◆ **Problem to solve**:
In the records below, find the line that contains "At the r²SCAN+U" and the line that contains "amorphous Ge₇Se₉₃, DFT", then retype exactly those two lines and every line between them.
#### Dataset content ####
Calculated properties

formula	space group	system	method	result	observed
post-perovskite MgGeO3	Cmcm	+2% biaxial strain in the (010) plane	vdW-DF-cx	strain-induced change in total energy 9.249 meV per atom; mean in-plane stress σ∥ (positive = tensile) 8.090 GPa	-
AuPd4	Immm, #71	under biaxial strain of +1.5% in the (010) plane	PET-OMAD-S (machine-learned potential)	volume per atom 15.1 A^3/atom	-
NbNiP2	P63/mmc, #194	-	DFT (PBEsol)	volume per atom 13.7 A^3/atom	NbNiP2 (Pnma): volume = 13.78 Å³/atom (diffraction)
strontium hafnate	R-3, #148	-	DFT (PBEsol)	volume per atom 14.6 A^3/atom	-
MgRuAl	Pmmm	-	HSE06 hybrid DFT	DOS near EF (about ±0.2 eV) 0.244 states/eV per atom; spin polarization near EF 10.17 %; Hill-averaged shear modulus GH 56.62 GPa; E_VRH 143.9 GPa; largest local magnetic moment (spin contribution) 0.438 Bohr magnetons; ν_VRH 0.271	-
Ga4MgAs4Se	R3m, #160	using the MgAl4As4Se cell parameters	M06-SX	theoretical electronic band gap 1.31 eV	-
Hf3ZrN4	Cmmm	-	vdW-DF3-opt1	theoretical electronic band gap 0.00 eV	-
BeRb2Cs2AsP	R3m, #160	under biaxial strain of +2.25% in the (0001) plane	DD-r2SCANH	theoretical minimum vertical band gap 2.224 eV	-
NiCuGa	Amm2	-	HSE06 hybrid DFT	lowest zone-center optical phonon frequency (negative if imaginary) 63.08 cm⁻¹	-
GaZn2LaMg	I-4m2, #119	-	WC	volume per atom 20.3 A^3/atom	-
scandium niobate	C2/m, #12	-	r2SCAN meta-GGA	crystallographic density Dx 4.076 g/cm³; mean NN distance 1.929 Å; cell parameter a 12.87 Å; b 3.901 Å; unit-cell parameter c 6.855 Å; β angle of the conventional unit cell 107.1 °	-
Ru4Nb5Hf3	I4/mmm, #139	uniaxially strained by -2% along [001]	r2SCAN meta-GGA	cell parameter a 4.537 Å; unit-cell parameter c 20.02 Å; crystallographic density Dx 11.32 g/cm³; mean NN distance 2.788 Å; shortest bond length from Nb to its first coordination sphere 2.758 Å; longest Nb–neighbour distance in the first coordination sphere 3.208 Å	-
La2SnSe	P4/mmm	-	MACE-MPA-0 (machine-learned potential)	ΔEf -1.38 eV/atom	-
CdMgSe2	P-4m2, #115	-3.6% biaxial strain in (001), no Poisson relaxation	r2SCAN meta-GGA	strain-induced change in total energy 27.22 meV per atom; mean in-plane stress σ∥ (positive = tensile) -4.593 GPa	-
RbIF	I4/mmm, #139	-	HSE06 hybrid DFT	crystallographic density Dx 4.093 g/cm³; mean NN distance 2.667 Å; cell parameter a 4.228 Å; unit-cell parameter c 21.00 Å; average distance from the Rb site to its 5 nearest neighbors 2.946 Å	-
AlGaBAs3	P3m1, #156	under 10 GPa pressure	r2SCAN+D3(BJ)	volume per atom 17.9 A^3/atom	-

Simulation summary

HSE06 run on As1 La2 O8 P1 (I-4), +2% [100] uniaxial strain, lateral dimensions fixed finished: computed E_g^dir = 6.427 eV, strain energy = 3.083 meV/atom, uniaxial stress (tension positive) = 4.162 GPa
DD-r2SCANH run on Br1 I1 O8 Rb2 (I-4m2) finished: computed E_g^dir = 7.106 eV
PBEsol0 run on F1 Na1 O2 Se1 (P21/m) finished: computed E_g^dir = 6.353 eV
revPBE0 run on Ag2 Ba1 O3 Se1 Si1 (Cmm2), -2% (100) biaxial strain finished: computed E_g^dir = 2.626 eV
r2SCAN+D3(BJ) run on HfS3 (P21/m), -3% uniaxial strain along [100] finished: computed E_g^dir = 1.500 eV [experiment: HfS3 (monoclinic ZrSe3-type, P21/m): smallest direct gap 2.3 eV (nanostructure, UV-vis-NIR absorption)]
MN12-SX run on VNbO5 (P4/nmm), +1.5% uniaxial strain along [100], other dimensions held finished: computed E_g^dir = 3.053 eV
HSE06 run on Mg1 Pb3 S4 (Pmn21) finished: computed E_g^dir = 1.336 eV
HSE06+D3 run on As1 I1 Te1 (P3m1) finished: computed E_g^dir = 1.595 eV, Voigt–Reuss–Hill shear modulus = 14.73 GPa, polycrystalline Young's modulus (Hill) = 35.78 GPa, elastic stiffness constant C11 = 70.47 GPa, elastic stiffness constant C12 = 16.80 GPa, elastic stiffness constant C13 = 7.40 GPa
rev-vdW-DF2 run on Hf1 Mg2 N4 Zr1 (P2/m) finished: computed E_g^dir = 1.312 eV
HSE06 run on Pb3Be2S5 (C2/m) finished: computed E_g^dir = 1.504 eV
B1WC run on C6H4N2O (P21/c), pressure: 0.5 GPa finished: computed E_g^dir = 3.611 eV
HSE06 run on Al1 Ga1 O8 Sb2 (Cm) finished: computed E_g^dir = 3.809 eV
r2SCAN run on BaScAgSe3 (P21/m), -0.8% biaxial strain in the (001) plane finished: computed E_g^dir = 1.016 eV
HSE06+D3(BJ) run on C6H8Cl4Hg2N2 (P-1) finished: computed E_g^dir = 4.185 eV, reciprocal of the direction-averaged inverse hole effective mass = 1.373 m_0, Voigt–Reuss–Hill shear modulus = 5.50 GPa, polycrystalline Young's modulus (Hill) = 14.18 GPa, ν_H = 0.290
DD-RSH-CAM run on chalcopyrite CuBSe2 (I-42d), pressure: 12 GPa finished: computed E_g^dir = 2.277 eV
LDA run on ordered WSe0.25Te1.75 (Pm), uniaxial strain ∥ [100]: +1.6% finished: computed E_g^dir = 0.803 eV
WC run on kyanite (Al2SiO5) (P-1) finished: computed E_g^dir = 5.787 eV [experiment: band gap 9.4 eV (kyanite, 300 K, normal-incidence specular reflectance)]
HSE12s run on YAB (YAl3B4O12) finished: computed E_g^dir = 7.851 eV [experiment: optical gap 7.5 eV (ultraviolet transmission cutoff)]
GW (G0W0 from PBE) run on Al1 As1 Cs1 H1 (P3m1), +1.6% (0001) biaxial strain finished: computed E_g^dir = 2.506 eV
rev-vdW-DF2 run on 1T-stannic selenide finished: computed E_g^dir = 0.679 eV [experiment: smallest direct gap 1.62 eV (CdI2 type, single crystal, 300 K, forbidden direct transitions, optical absorption edge)]
evGW0@r2SCAN run on O1 Sr2 Te1 (P4/nmm) finished: computed E_g^dir = 3.493 eV, median optical excitation energy = 7.197 eV
LDA run on Ca3 Ga2 O6 (I4/mmm), uniaxial strain ∥ [100]: +2% finished: computed E_g^dir = 2.390 eV
HSE06 run on Cd2 O4 Pt1 (Cmmm), in the unit cell of Ca2PtO4 (remark: doubtful) finished: computed E_g^dir = 1.730 eV
HSE06 run on Ba2 Se3 Sr2 Te1 (Pmmm), biaxially strained by +2% in the (001) plane, cell otherwise fixed finished: computed E_g^dir = 2.740 eV, strain energy = 7.606 meV/atom, average in-plane normal stress (+ tensile, − compressive) = 1.663 GPa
DFT results

According to GGA-PBEsol, TiTaCr [Imma] has a heat of formation of -0.02 eV atom⁻¹.
At the HSE level, Cs4Ag2AsBi [Amm2] shows an atomic volume of 41.6 Å3/atom.
According to SG4, AgSbTe [Pnma] has a heat of formation of 0.06 eV atom⁻¹.
According to r²SCAN, In2Al4As5Sb [P3m1] (+0.5% biaxial strain in the (0001) plane) has a directional harmonic mean hole mass ⟨1/mh*⟩⁻¹ of 0.262 mₑ, an energy relative to the unstrained structure of 0.571 meV atom⁻¹ and a direction-averaged in-plane stress σip (positive for tension) of 0.719 GPa.
At the DFT-LDA level, MnCuZn6 [P4/mmm] (+3% biaxial strain in the (001) plane) shows a computed bandgap of 0.00 eV.
According to DFT-LDA, BiTeF [P63mc] has a computed minimum direct band gap of 1.340 eV.
According to HISS, V2CrMn [P4/mmm] has an atomic volume of 11.6 Å3/atom.
According to MS-B86bl, FeCo3Ni4 [Immm] (on the lattice of FePt3Ni4) has a net magnetic moment μ of 1.40 Bohr magnetons per atom.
DFT results

At the r²SCAN+U level, BaVMo2O8 in P-3m1 shows a number of 2p electrons per oxygen atom in filled states of 4.8 and an oxygen 2p band centre (filled states only, valence band top at zero) of -5.20 eV. At the r²SCAN level, Al3 Pd4 Si1 in #146 shows an electronic DOS at the Fermi energy of 0.20 per eV per atom.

DFT results

Crystal, Functional, Remark, Static relative permittivity
amorphous Hf₀.₅₄Si₀.₃₇Al₀.₀₉O₁.₉₅₅, DFT (r2SCAN), a learned potential made the glass, 10.9
amorphous Ti37Al36Hf27 oxide, DFT (r2SCAN), a learned potential made the glass, 18.3
amorphous Al51Hf49 oxide, DFT (r2SCAN), a learned potential made the glass, 13.8
amorphous Nb₀.₆₉Hf₀.₂₃Ta₀.₀₈O₂.₃₈₅, DFT (r2SCAN), a learned potential made the glass, 21.6
amorphous Ge41Se32Te27, DFT (r2SCAN), a learned potential made the glass, 22.2
amorphous Ge₄₄Sb₆Se₂₁Te₂₉, DFT (r2SCAN), a learned potential made the glass, 29.2
amorphous Ge₃₈Se₃₀Te₃₂, DFT (r2SCAN), a learned potential made the glass, 18.0
amorphous As₇S₂₉Sb₂₃Te₄₁, DFT (r2SCAN), a learned potential made the glass, 30.1
amorphous Ge19S81, DFT (r2SCAN), a learned potential made the glass, 5.23
amorphous Zr₀.₈₉Al₀.₁₁O₁.₉₄₅, DFT (r2SCAN), a learned potential made the glass, 21.4
amorphous Zr₀.₄Y₀.₂₅Sr₀.₂₃Hf₀.₁₂O₁.₆₄₅, DFT (r2SCAN), a learned potential made the glass, 19.6
amorphous Sn₀.₈Si₀.₁₅In₀.₀₅O₁.₉₇₅, DFT (r2SCAN), a learned potential made the glass, 12.5
amorphous Ti₀.₅Si₀.₃₄Ta₀.₁₆O₂.₀₈, DFT (r2SCAN), a learned potential made the glass, 13.8
amorphous Nb32Pb7Te61 oxide, DFT (r2SCAN), a learned potential made the glass, 25.1
amorphous Al₀.₇₈Hf₀.₁₄Y₀.₀₈O₁.₅₇, DFT (r2SCAN), a learned potential made the glass, 11.3
amorphous Si₀.₅₃C₀.₄₇ (2.670 g/cc), DFT (r2SCAN), a learned potential made the glass, 13.7
amorphous Mg₀.₅Hf₀.₃₅Al₀.₁₅O₁.₄₂₅, DFT (r2SCAN), a learned potential made the glass, 14.8
amorphous Ti₀.₅₈Hf₀.₃₁Nb₀.₁₁O₂.₀₅₅, DFT (r2SCAN), a learned potential made the glass, 25.8
amorphous Ti49La25Zr14Nb12 oxide, DFT (r2SCAN), a learned potential made the glass, 25.3
amorphous Ge₇Se₉₃, DFT (r2SCAN), a learned potential made the glass, 7.91
amorphous Si₀.₇Ca₀.₃OxNy (N/(N+O) = 0.19), DFT (r2SCAN), a learned potential made the glass, 7.82
amorphous Hf₀.₃₆Al₀.₂₈Zr₀.₂₃Sc₀.₁₃O₁.₇₉₅, DFT (r2SCAN), a learned potential made the glass, 19.7
amorphous Ta40Al31Hf29 oxide, DFT (r2SCAN), a learned potential made the glass, 15.2
amorphous Al₀.₅₂Ca₀.₂₅P₀.₂₃O₁.₆₀₅, DFT (r2SCAN), a learned potential made the glass, 7.44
Computed values

monoclinic ZrO2(0 1 0) surface, 10.5 Å slab by HSE06@PBE => conduction band minimum below the vacuum level 1.33 eV; vs expt.: ZrO2 (phase not stated): electron affinity = 2.07 eV
LiCaGaAs2 (lithium calcium gallium arsenide) in P3m1, (11-20) slab, 8.3 Å slab by HSE06 => calculated Eg^dir 1.304 eV
TaWMo2Si8 in Cmm2 by PBE (remark: doubtful: it includes the strain energy of another functional's geometry) => formation enthalpy -0.41 eV/atom
ordered W0.5Mo0.5N in P3m1, O at the N position (site 4 of 4), sublattice concentration 1/16 by LDA => lattice constant a 2.818 angstrom, unit-cell parameter c 11.36 angstrom, doped-site bond distance d_avg, averaged over the 6 nearest neighbours 2.193 angstrom, volume change per atom 0.256 %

Calculated properties

PBEsol+SOC gives MnIr2Al4(0001) (R-3m) (6.7 Å slab) a work function of 4.1 eV.
HSE06 predicts that a slab model of the (001) surface of MnBiSe2Br (thickness ≈ 13 Å, As substituted for the outermost Bi) has a magnetic moment of 1.0 μB per atom.
SG4 gives La4AuAg2Ga(10-10) (R-3m) (6.1 Å slab) a density of states within about 0.2 eV of the Fermi level of 0.863 states/eV per atom.
r2SCAN predicts that YAgS2(100) (C2) (13.3 Å slab) has a mean distance to the nearest neighbour of 2.562 Å, a distance between the film's outermost nuclei of 12.85 Å and a shortest distance between two atoms of 2.420 Å.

Computed values

Within PET-OMat-S (machine-learned potential), rhombohedral Li-Ni-Ga compound Li2Ni3Ga (R-3m, No. 166) is found to have a formation energy of -0.21 eV per atom. Within GGA-PBE, trigonal titanium niobium aluminum carbide (TiNb3Al2C2) (P-3m1, No. 164) (biaxially strained by -1% in the (0001) plane) is found to have an out-of-plane strain normal to (0001) of 0.707 %.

## Ru substituting for Si at the (011) twin boundary in C54 TiSi2, 0.88 solute atoms per nm², axes named a < b < c
GGA-PBEsol results
remark: not checked against measurements
E_seg at the most stable site vs. the same site type in bulk TiSi2 (negative if bound): -0.58 eV

## gaseous RhH(PF3)2, name: hydridobis(trifluorophosphine)rhodium
r2SCAN-D4//ωB97X-D3(BJ) results
remark: not checked against measurements
vertical ionization energy: 8.86 eV
IP_ad: 8.01 eV
vertical electron affinity: 1.25 eV
adiabatic electron affinity (EA_a): 1.90 eV
vertical detachment energy (VDE) of the anion: 2.44 eV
## Cu5Ir (C2/m)
PBE results
density of states within about 0.2 eV of the Fermi level: 0.570 states/eV per atom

First-principles data

| Crystal | Functional | Binding energy [eV] | Log10 of the threshold drift in mV | Log10 of the gate leakage in A/cm² | Log10 of the telegraph noise in µV |
|---|---|---|---|---|---|
| three-coordinate F in the HfO2 layer of a HfO2 (2 nm)/SiO2 (1 nm) gate stack with an interface dipole of +0.2 V | r2SCAN (Freysoldt) | 0.000 | -1.03 | -2.03 | 1.76 |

Computed values

* ScInAlN3 in P3m1: PW91 directionally averaged hole effective mass (harmonic mean) 0.688 mₑ
* ordered In0.5Al0.5N in R3m: r²SCAN+rVV10 directionally averaged hole effective mass (harmonic mean) 0.410 mₑ
* Cu1 O2 Sc1 in R-3m, on the lattice of CuInO2: WC (remark: doubtful) directionally averaged hole effective mass (harmonic mean) 1.047 mₑ
* zincblende CdS, at 2 GPa: DFT-PBEsol directionally averaged hole effective mass (harmonic mean) 0.278 mₑ, Hill shear modulus 16.15 GPa, Hill-averaged Young's modulus 45.04 GPa, single-crystal elastic constant C11 82.58 GPa, single-crystal elastic constant C12 65.27 GPa; vs lab value: CdS (P63mc) at ambient pressure: hole mass = 0.8 m_e (300 K), Young's modulus = 45 GPa; CdS (hexagonal, P63mc) at ambient pressure: shear modulus = 15 GPa (polycrystal, 293 K)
Calculated properties

Ba₄Ir₂O₉ [P-3m1]
functional: r²SCAN
ΔHf: -2.08 eV atom⁻¹

Hf₇N₁₆Sr₈V [C2/m], (100) surface
functional: PBEsol
surface formation energy: 0.71 J/m^2

CuFe₂Pd₆ [Fmmm], (010) surface
functional: the study of adsorption in BEEF-vdW (on RPBE's structures)
σ(E_ads) of OH from the BEEF-vdW ensemble: 0.24 eV

BaNd₂O₇Sc₂ [P4₂/mnm], (001) surface
functional: r2SCAN+rVV10
remark: from the mean of two faces 1.4 eV apart; 4f levels left out
electron affinity (semilocal DFT): 0.52 eV
ionization potential (semilocal DFT): 4.61 eV

BaN₂Zr [P4/nmm], temperature: 300
functional: PET-OMAD, anharmonic (SCPH), static frequency at 300 K, on a structure that the potential relaxed and DFT didn't
static ω(Γ) of the lowest optical branch at T = 300 K (SCPH, MLIP): 79 cm-1

O₈SrTe₃ [P4₂/m]
functional: HSE06
calculated energy gap: 3.77 eV

Ca₈F₄₈NiPt₇ [R-3]
functional: r2SCAN0
ΔHf: -2.69 eV atom⁻¹

BaO₄Yb₂ [Pnma]
functional: r²SCAN
remark: the magnetic order is undecided
largest atomic magnetic moment: 0.92 μB
magnetization: 0.22 T
energy by which FM order is favored over the best competing order: 0.0 meV per magnetic atom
The (110) surface plane of MoSi2-type Zr$_{2}$Pd was studied in r²SCAN+rVV10, where its work function Φ equals 3.9 eV. The (111) face of Be₂AgTi₂ [P4/mbm] was studied in r2SCAN, where its work function Φ equals 4.0 eV.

## Mo2Se3Te (P3m1), -0.5% uniaxial deformation along [11-20]
PBE+D3(BJ) results
E(ε) − E(0): 0.268 meV atom⁻¹
uniaxial stress (tension positive): -0.830 GPa

## Sr2ZrSnO6 (strontium zirconium tin oxide) (I4/m), +1.5% (001) biaxial strain, out-of-plane dimension fixed
PBEsol results
E(ε) − E(0): 5.810 meV atom⁻¹
average in-plane stress (tensile positive): 4.808 GPa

Simulation summary

We ran r2SCAN+rVV10 on the reaction Si-CH3 + H2O → Si-OH + CH4 of one molecule with one Si-CH3 bond in porous OSG (SiCOH) with CH3/Si = 2/3 (Si₂₇C₁₈O₄₅H₅₄ cell) (at a typical Si–C linkage of 1.84 Å, target Si bonded to 3 O and 1 C, leaving C to 3 H and 1 Si, with Si–C–X angles of 111°, 111° and 112°) (remark: not checked against measurements; the glass is a bond-switching model) and found that its ΔE(free molecule + empty glass → pre-reaction complex) is -0.26 eV.
When the reaction Si-O + H2O → Si-OH + H-O of one molecule with one Si-O bond in vitreous SiO₂ (at a typical Si–O–Si linkage of 142°, breaking bond 1.63 Å, target Si bonded to 4 O, leaving O to 2 Si) is calculated with r2SCAN on r2SCAN+rVV10 geometries (remark: not checked against measurements; a learned potential made the glass), the ΔE(free molecule + empty glass → pre-reaction complex) is -0.28 eV.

First-principles data

optB88-vdW//r²SCAN+rVV10 predicts that tetrakis(dimethylamido)hafnium adsorbed on a full inhibitor layer of acetylacetone (enol) (bound by Hacac + OH* → C5H7O2* + H2O; 2.0 per nm²) on amorphous TiO2 with 4.1 OH per nm² (1.46 nm² cell) (remark: not checked against measurements; one patch of a glass that a learned potential made) has an adsorption energy for molecular (undissociated) adsorption, negative if favourable of -1.31 eV.
rev-vdW-DF2//r²SCAN+rVV10 predicts that MoOCl4 adsorbed on a full inhibitor layer of acetic acid (bound by AcOH → C2H3O2* + ½ H2; 7.4 per nm²) on bare W(110) surface (supercell area of 1.48 nm²) (remark: not checked against measurements; the adsorbed precursor is ionized, so this holds only at about one per cell) has an adsorption energy for molecular (undissociated) adsorption, negative if favourable of -1.86 eV.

Computed values

When the (0 0 1) face of SnSe₂ (Fd3̄m) (11.1 Å thick layer) is calculated with GGA-PBE, the ionization energy is 5.65 eV.
When the (100) surface of Si3GeSn2 (I-4m2) (8.3 Å film, hydrogen-capped) is calculated with LDA, the ionization energy is 4.49 eV.
We ran LDA on the (1 0 0) face of GeSiN₂O (P2₁) (4.8 Å thick layer) and found that its ionization energy is 7.29 eV.
We ran LDA on the (0 1 0) face of monoclinic ZrO₂ (P2₁/c) (10.5 Å thick layer) and found that its ionization energy is 3.98 eV.
We ran optB88-vdW on the (0 1 0) face of Y₂ScInN₄ (Cm) (8.4 Å thick layer) and found that its ionization energy is 3.34 eV.
We ran LDA on a sheet of P and found that its ionization energy is 6.33 eV.
When neutral V_Se (site 2 of 3) in a sheet of ZrSSe (24-atom supercell) is calculated with HSE (remark: doubtful: the k-mesh, or the interpolation on it, may be too coarse), the ionization energy is 5.09 eV.
As measured, HgTe (F-43m) has an ionisation energy of 5.5 eV (photoelectric threshold). When the (110) surface of HgTe (F-43m) (11.5 Å film) is calculated with PW91, the ionization energy is 4.77 eV.
When a sheet of Ga₂TeSe (P3̄m1) (1L nanosheet) is calculated with HSE06@PBE (remark: doubtful), the ionization energy is 5.81 eV.
We ran GGA-PBE on the (1 0 0) face of Mg₂CaSn₂S₅ (I4/mmm) (8.0 Å thick layer) and found that its ionization energy is 4.68 eV.
When the (0 1 0) face of Au₂O₃ (Fdd2) (12.8 Å thick layer) is calculated with r²SCAN, the ionization energy is 6.71 eV.
We ran r2SCAN+D4 on a sheet of Bi₂Sb₄Se₃Te₆ (C2/m) (2-layer) and found that its ionization energy is 4.97 eV.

Calculated properties

When SrHf7C8 (Fmmm, No. 69) (small pair separation) is calculated with PET-OMat-S (machine-learned potential), the pair interaction energy E_int (negative values indicate attraction) is -0.490 eV.
When Mg5InY8Ga2 (P4/mmm) (middle pair) is calculated with LDA (remark: doubtful: it includes the strain energy of another functional's geometry), the pair interaction energy E_int (negative values indicate attraction) is -0.013 eV.
When Ag4Te11SI4 (P1) (close pair) is calculated with GGA-PBEsol (remark: doubtful: it relaxed to a cell whose proportions differ from the given one's by over 8%), the pair interaction energy E_int (negative values indicate attraction) is -0.037 eV.
When Mg5NiRh5P (P1, No. 1) (widely separated impurity pair) is calculated with AM05 (remark: doubtful: it includes the strain energy of another functional's geometry), the pair interaction energy E_int (negative values indicate attraction) is 0.091 eV.
We ran TM on Mg3Pb12Te2S10Se3 (Cm, No. 8) (small pair separation) (remark: doubtful: it includes the strain energy of another functional's geometry) and found that its pair interaction energy E_int (negative values indicate attraction) is -0.170 eV.
When Mg7PdC4 (Immm) (close pair) is calculated with LDA (remark: doubtful: it includes the strain energy of another functional's geometry), the pair interaction energy E_int (negative values indicate attraction) is -0.387 eV.
When Fe8CoPt5Ni2 (P-1) (far pair) is calculated with r²SCAN (remark: doubtful: the cell, or its vacuum, may be too small for this result), the pair interaction energy E_int (negative values indicate attraction) is -0.004 eV.
We ran PET-OMat-S (machine-learned potential) on Cu7IrAl8O16 (P2/m) (far pair) and found that its pair interaction energy E_int (negative values indicate attraction) is 0.003 eV.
####
◆ **Problem solution**:
At the r²SCAN+U level, BaVMo2O8 in P-3m1 shows a number of 2p electrons per oxygen atom in filled states of 4.8 and an oxygen 2p band centre (filled states only, valence band top at zero) of -5.20 eV. At the r²SCAN level, Al3 Pd4 Si1 in #146 shows an electronic DOS at the Fermi energy of 0.20 per eV per atom.

DFT results

Crystal, Functional, Remark, Static relative permittivity
amorphous Hf₀.₅₄Si₀.₃₇Al₀.₀₉O₁.₉₅₅, DFT (r2SCAN), a learned potential made the glass, 10.9
amorphous Ti37Al36Hf27 oxide, DFT (r2SCAN), a learned potential made the glass, 18.3
amorphous Al51Hf49 oxide, DFT (r2SCAN), a learned potential made the glass, 13.8
amorphous Nb₀.₆₉Hf₀.₂₃Ta₀.₀₈O₂.₃₈₅, DFT (r2SCAN), a learned potential made the glass, 21.6
amorphous Ge41Se32Te27, DFT (r2SCAN), a learned potential made the glass, 22.2
amorphous Ge₄₄Sb₆Se₂₁Te₂₉, DFT (r2SCAN), a learned potential made the glass, 29.2
amorphous Ge₃₈Se₃₀Te₃₂, DFT (r2SCAN), a learned potential made the glass, 18.0
amorphous As₇S₂₉Sb₂₃Te₄₁, DFT (r2SCAN), a learned potential made the glass, 30.1
amorphous Ge19S81, DFT (r2SCAN), a learned potential made the glass, 5.23
amorphous Zr₀.₈₉Al₀.₁₁O₁.₉₄₅, DFT (r2SCAN), a learned potential made the glass, 21.4
amorphous Zr₀.₄Y₀.₂₅Sr₀.₂₃Hf₀.₁₂O₁.₆₄₅, DFT (r2SCAN), a learned potential made the glass, 19.6
amorphous Sn₀.₈Si₀.₁₅In₀.₀₅O₁.₉₇₅, DFT (r2SCAN), a learned potential made the glass, 12.5
amorphous Ti₀.₅Si₀.₃₄Ta₀.₁₆O₂.₀₈, DFT (r2SCAN), a learned potential made the glass, 13.8
amorphous Nb32Pb7Te61 oxide, DFT (r2SCAN), a learned potential made the glass, 25.1
amorphous Al₀.₇₈Hf₀.₁₄Y₀.₀₈O₁.₅₇, DFT (r2SCAN), a learned potential made the glass, 11.3
amorphous Si₀.₅₃C₀.₄₇ (2.670 g/cc), DFT (r2SCAN), a learned potential made the glass, 13.7
amorphous Mg₀.₅Hf₀.₃₅Al₀.₁₅O₁.₄₂₅, DFT (r2SCAN), a learned potential made the glass, 14.8
amorphous Ti₀.₅₈Hf₀.₃₁Nb₀.₁₁O₂.₀₅₅, DFT (r2SCAN), a learned potential made the glass, 25.8
amorphous Ti49La25Zr14Nb12 oxide, DFT (r2SCAN), a learned potential made the glass, 25.3
amorphous Ge₇Se₉₃, DFT (r2SCAN), a learned potential made the glass, 7.91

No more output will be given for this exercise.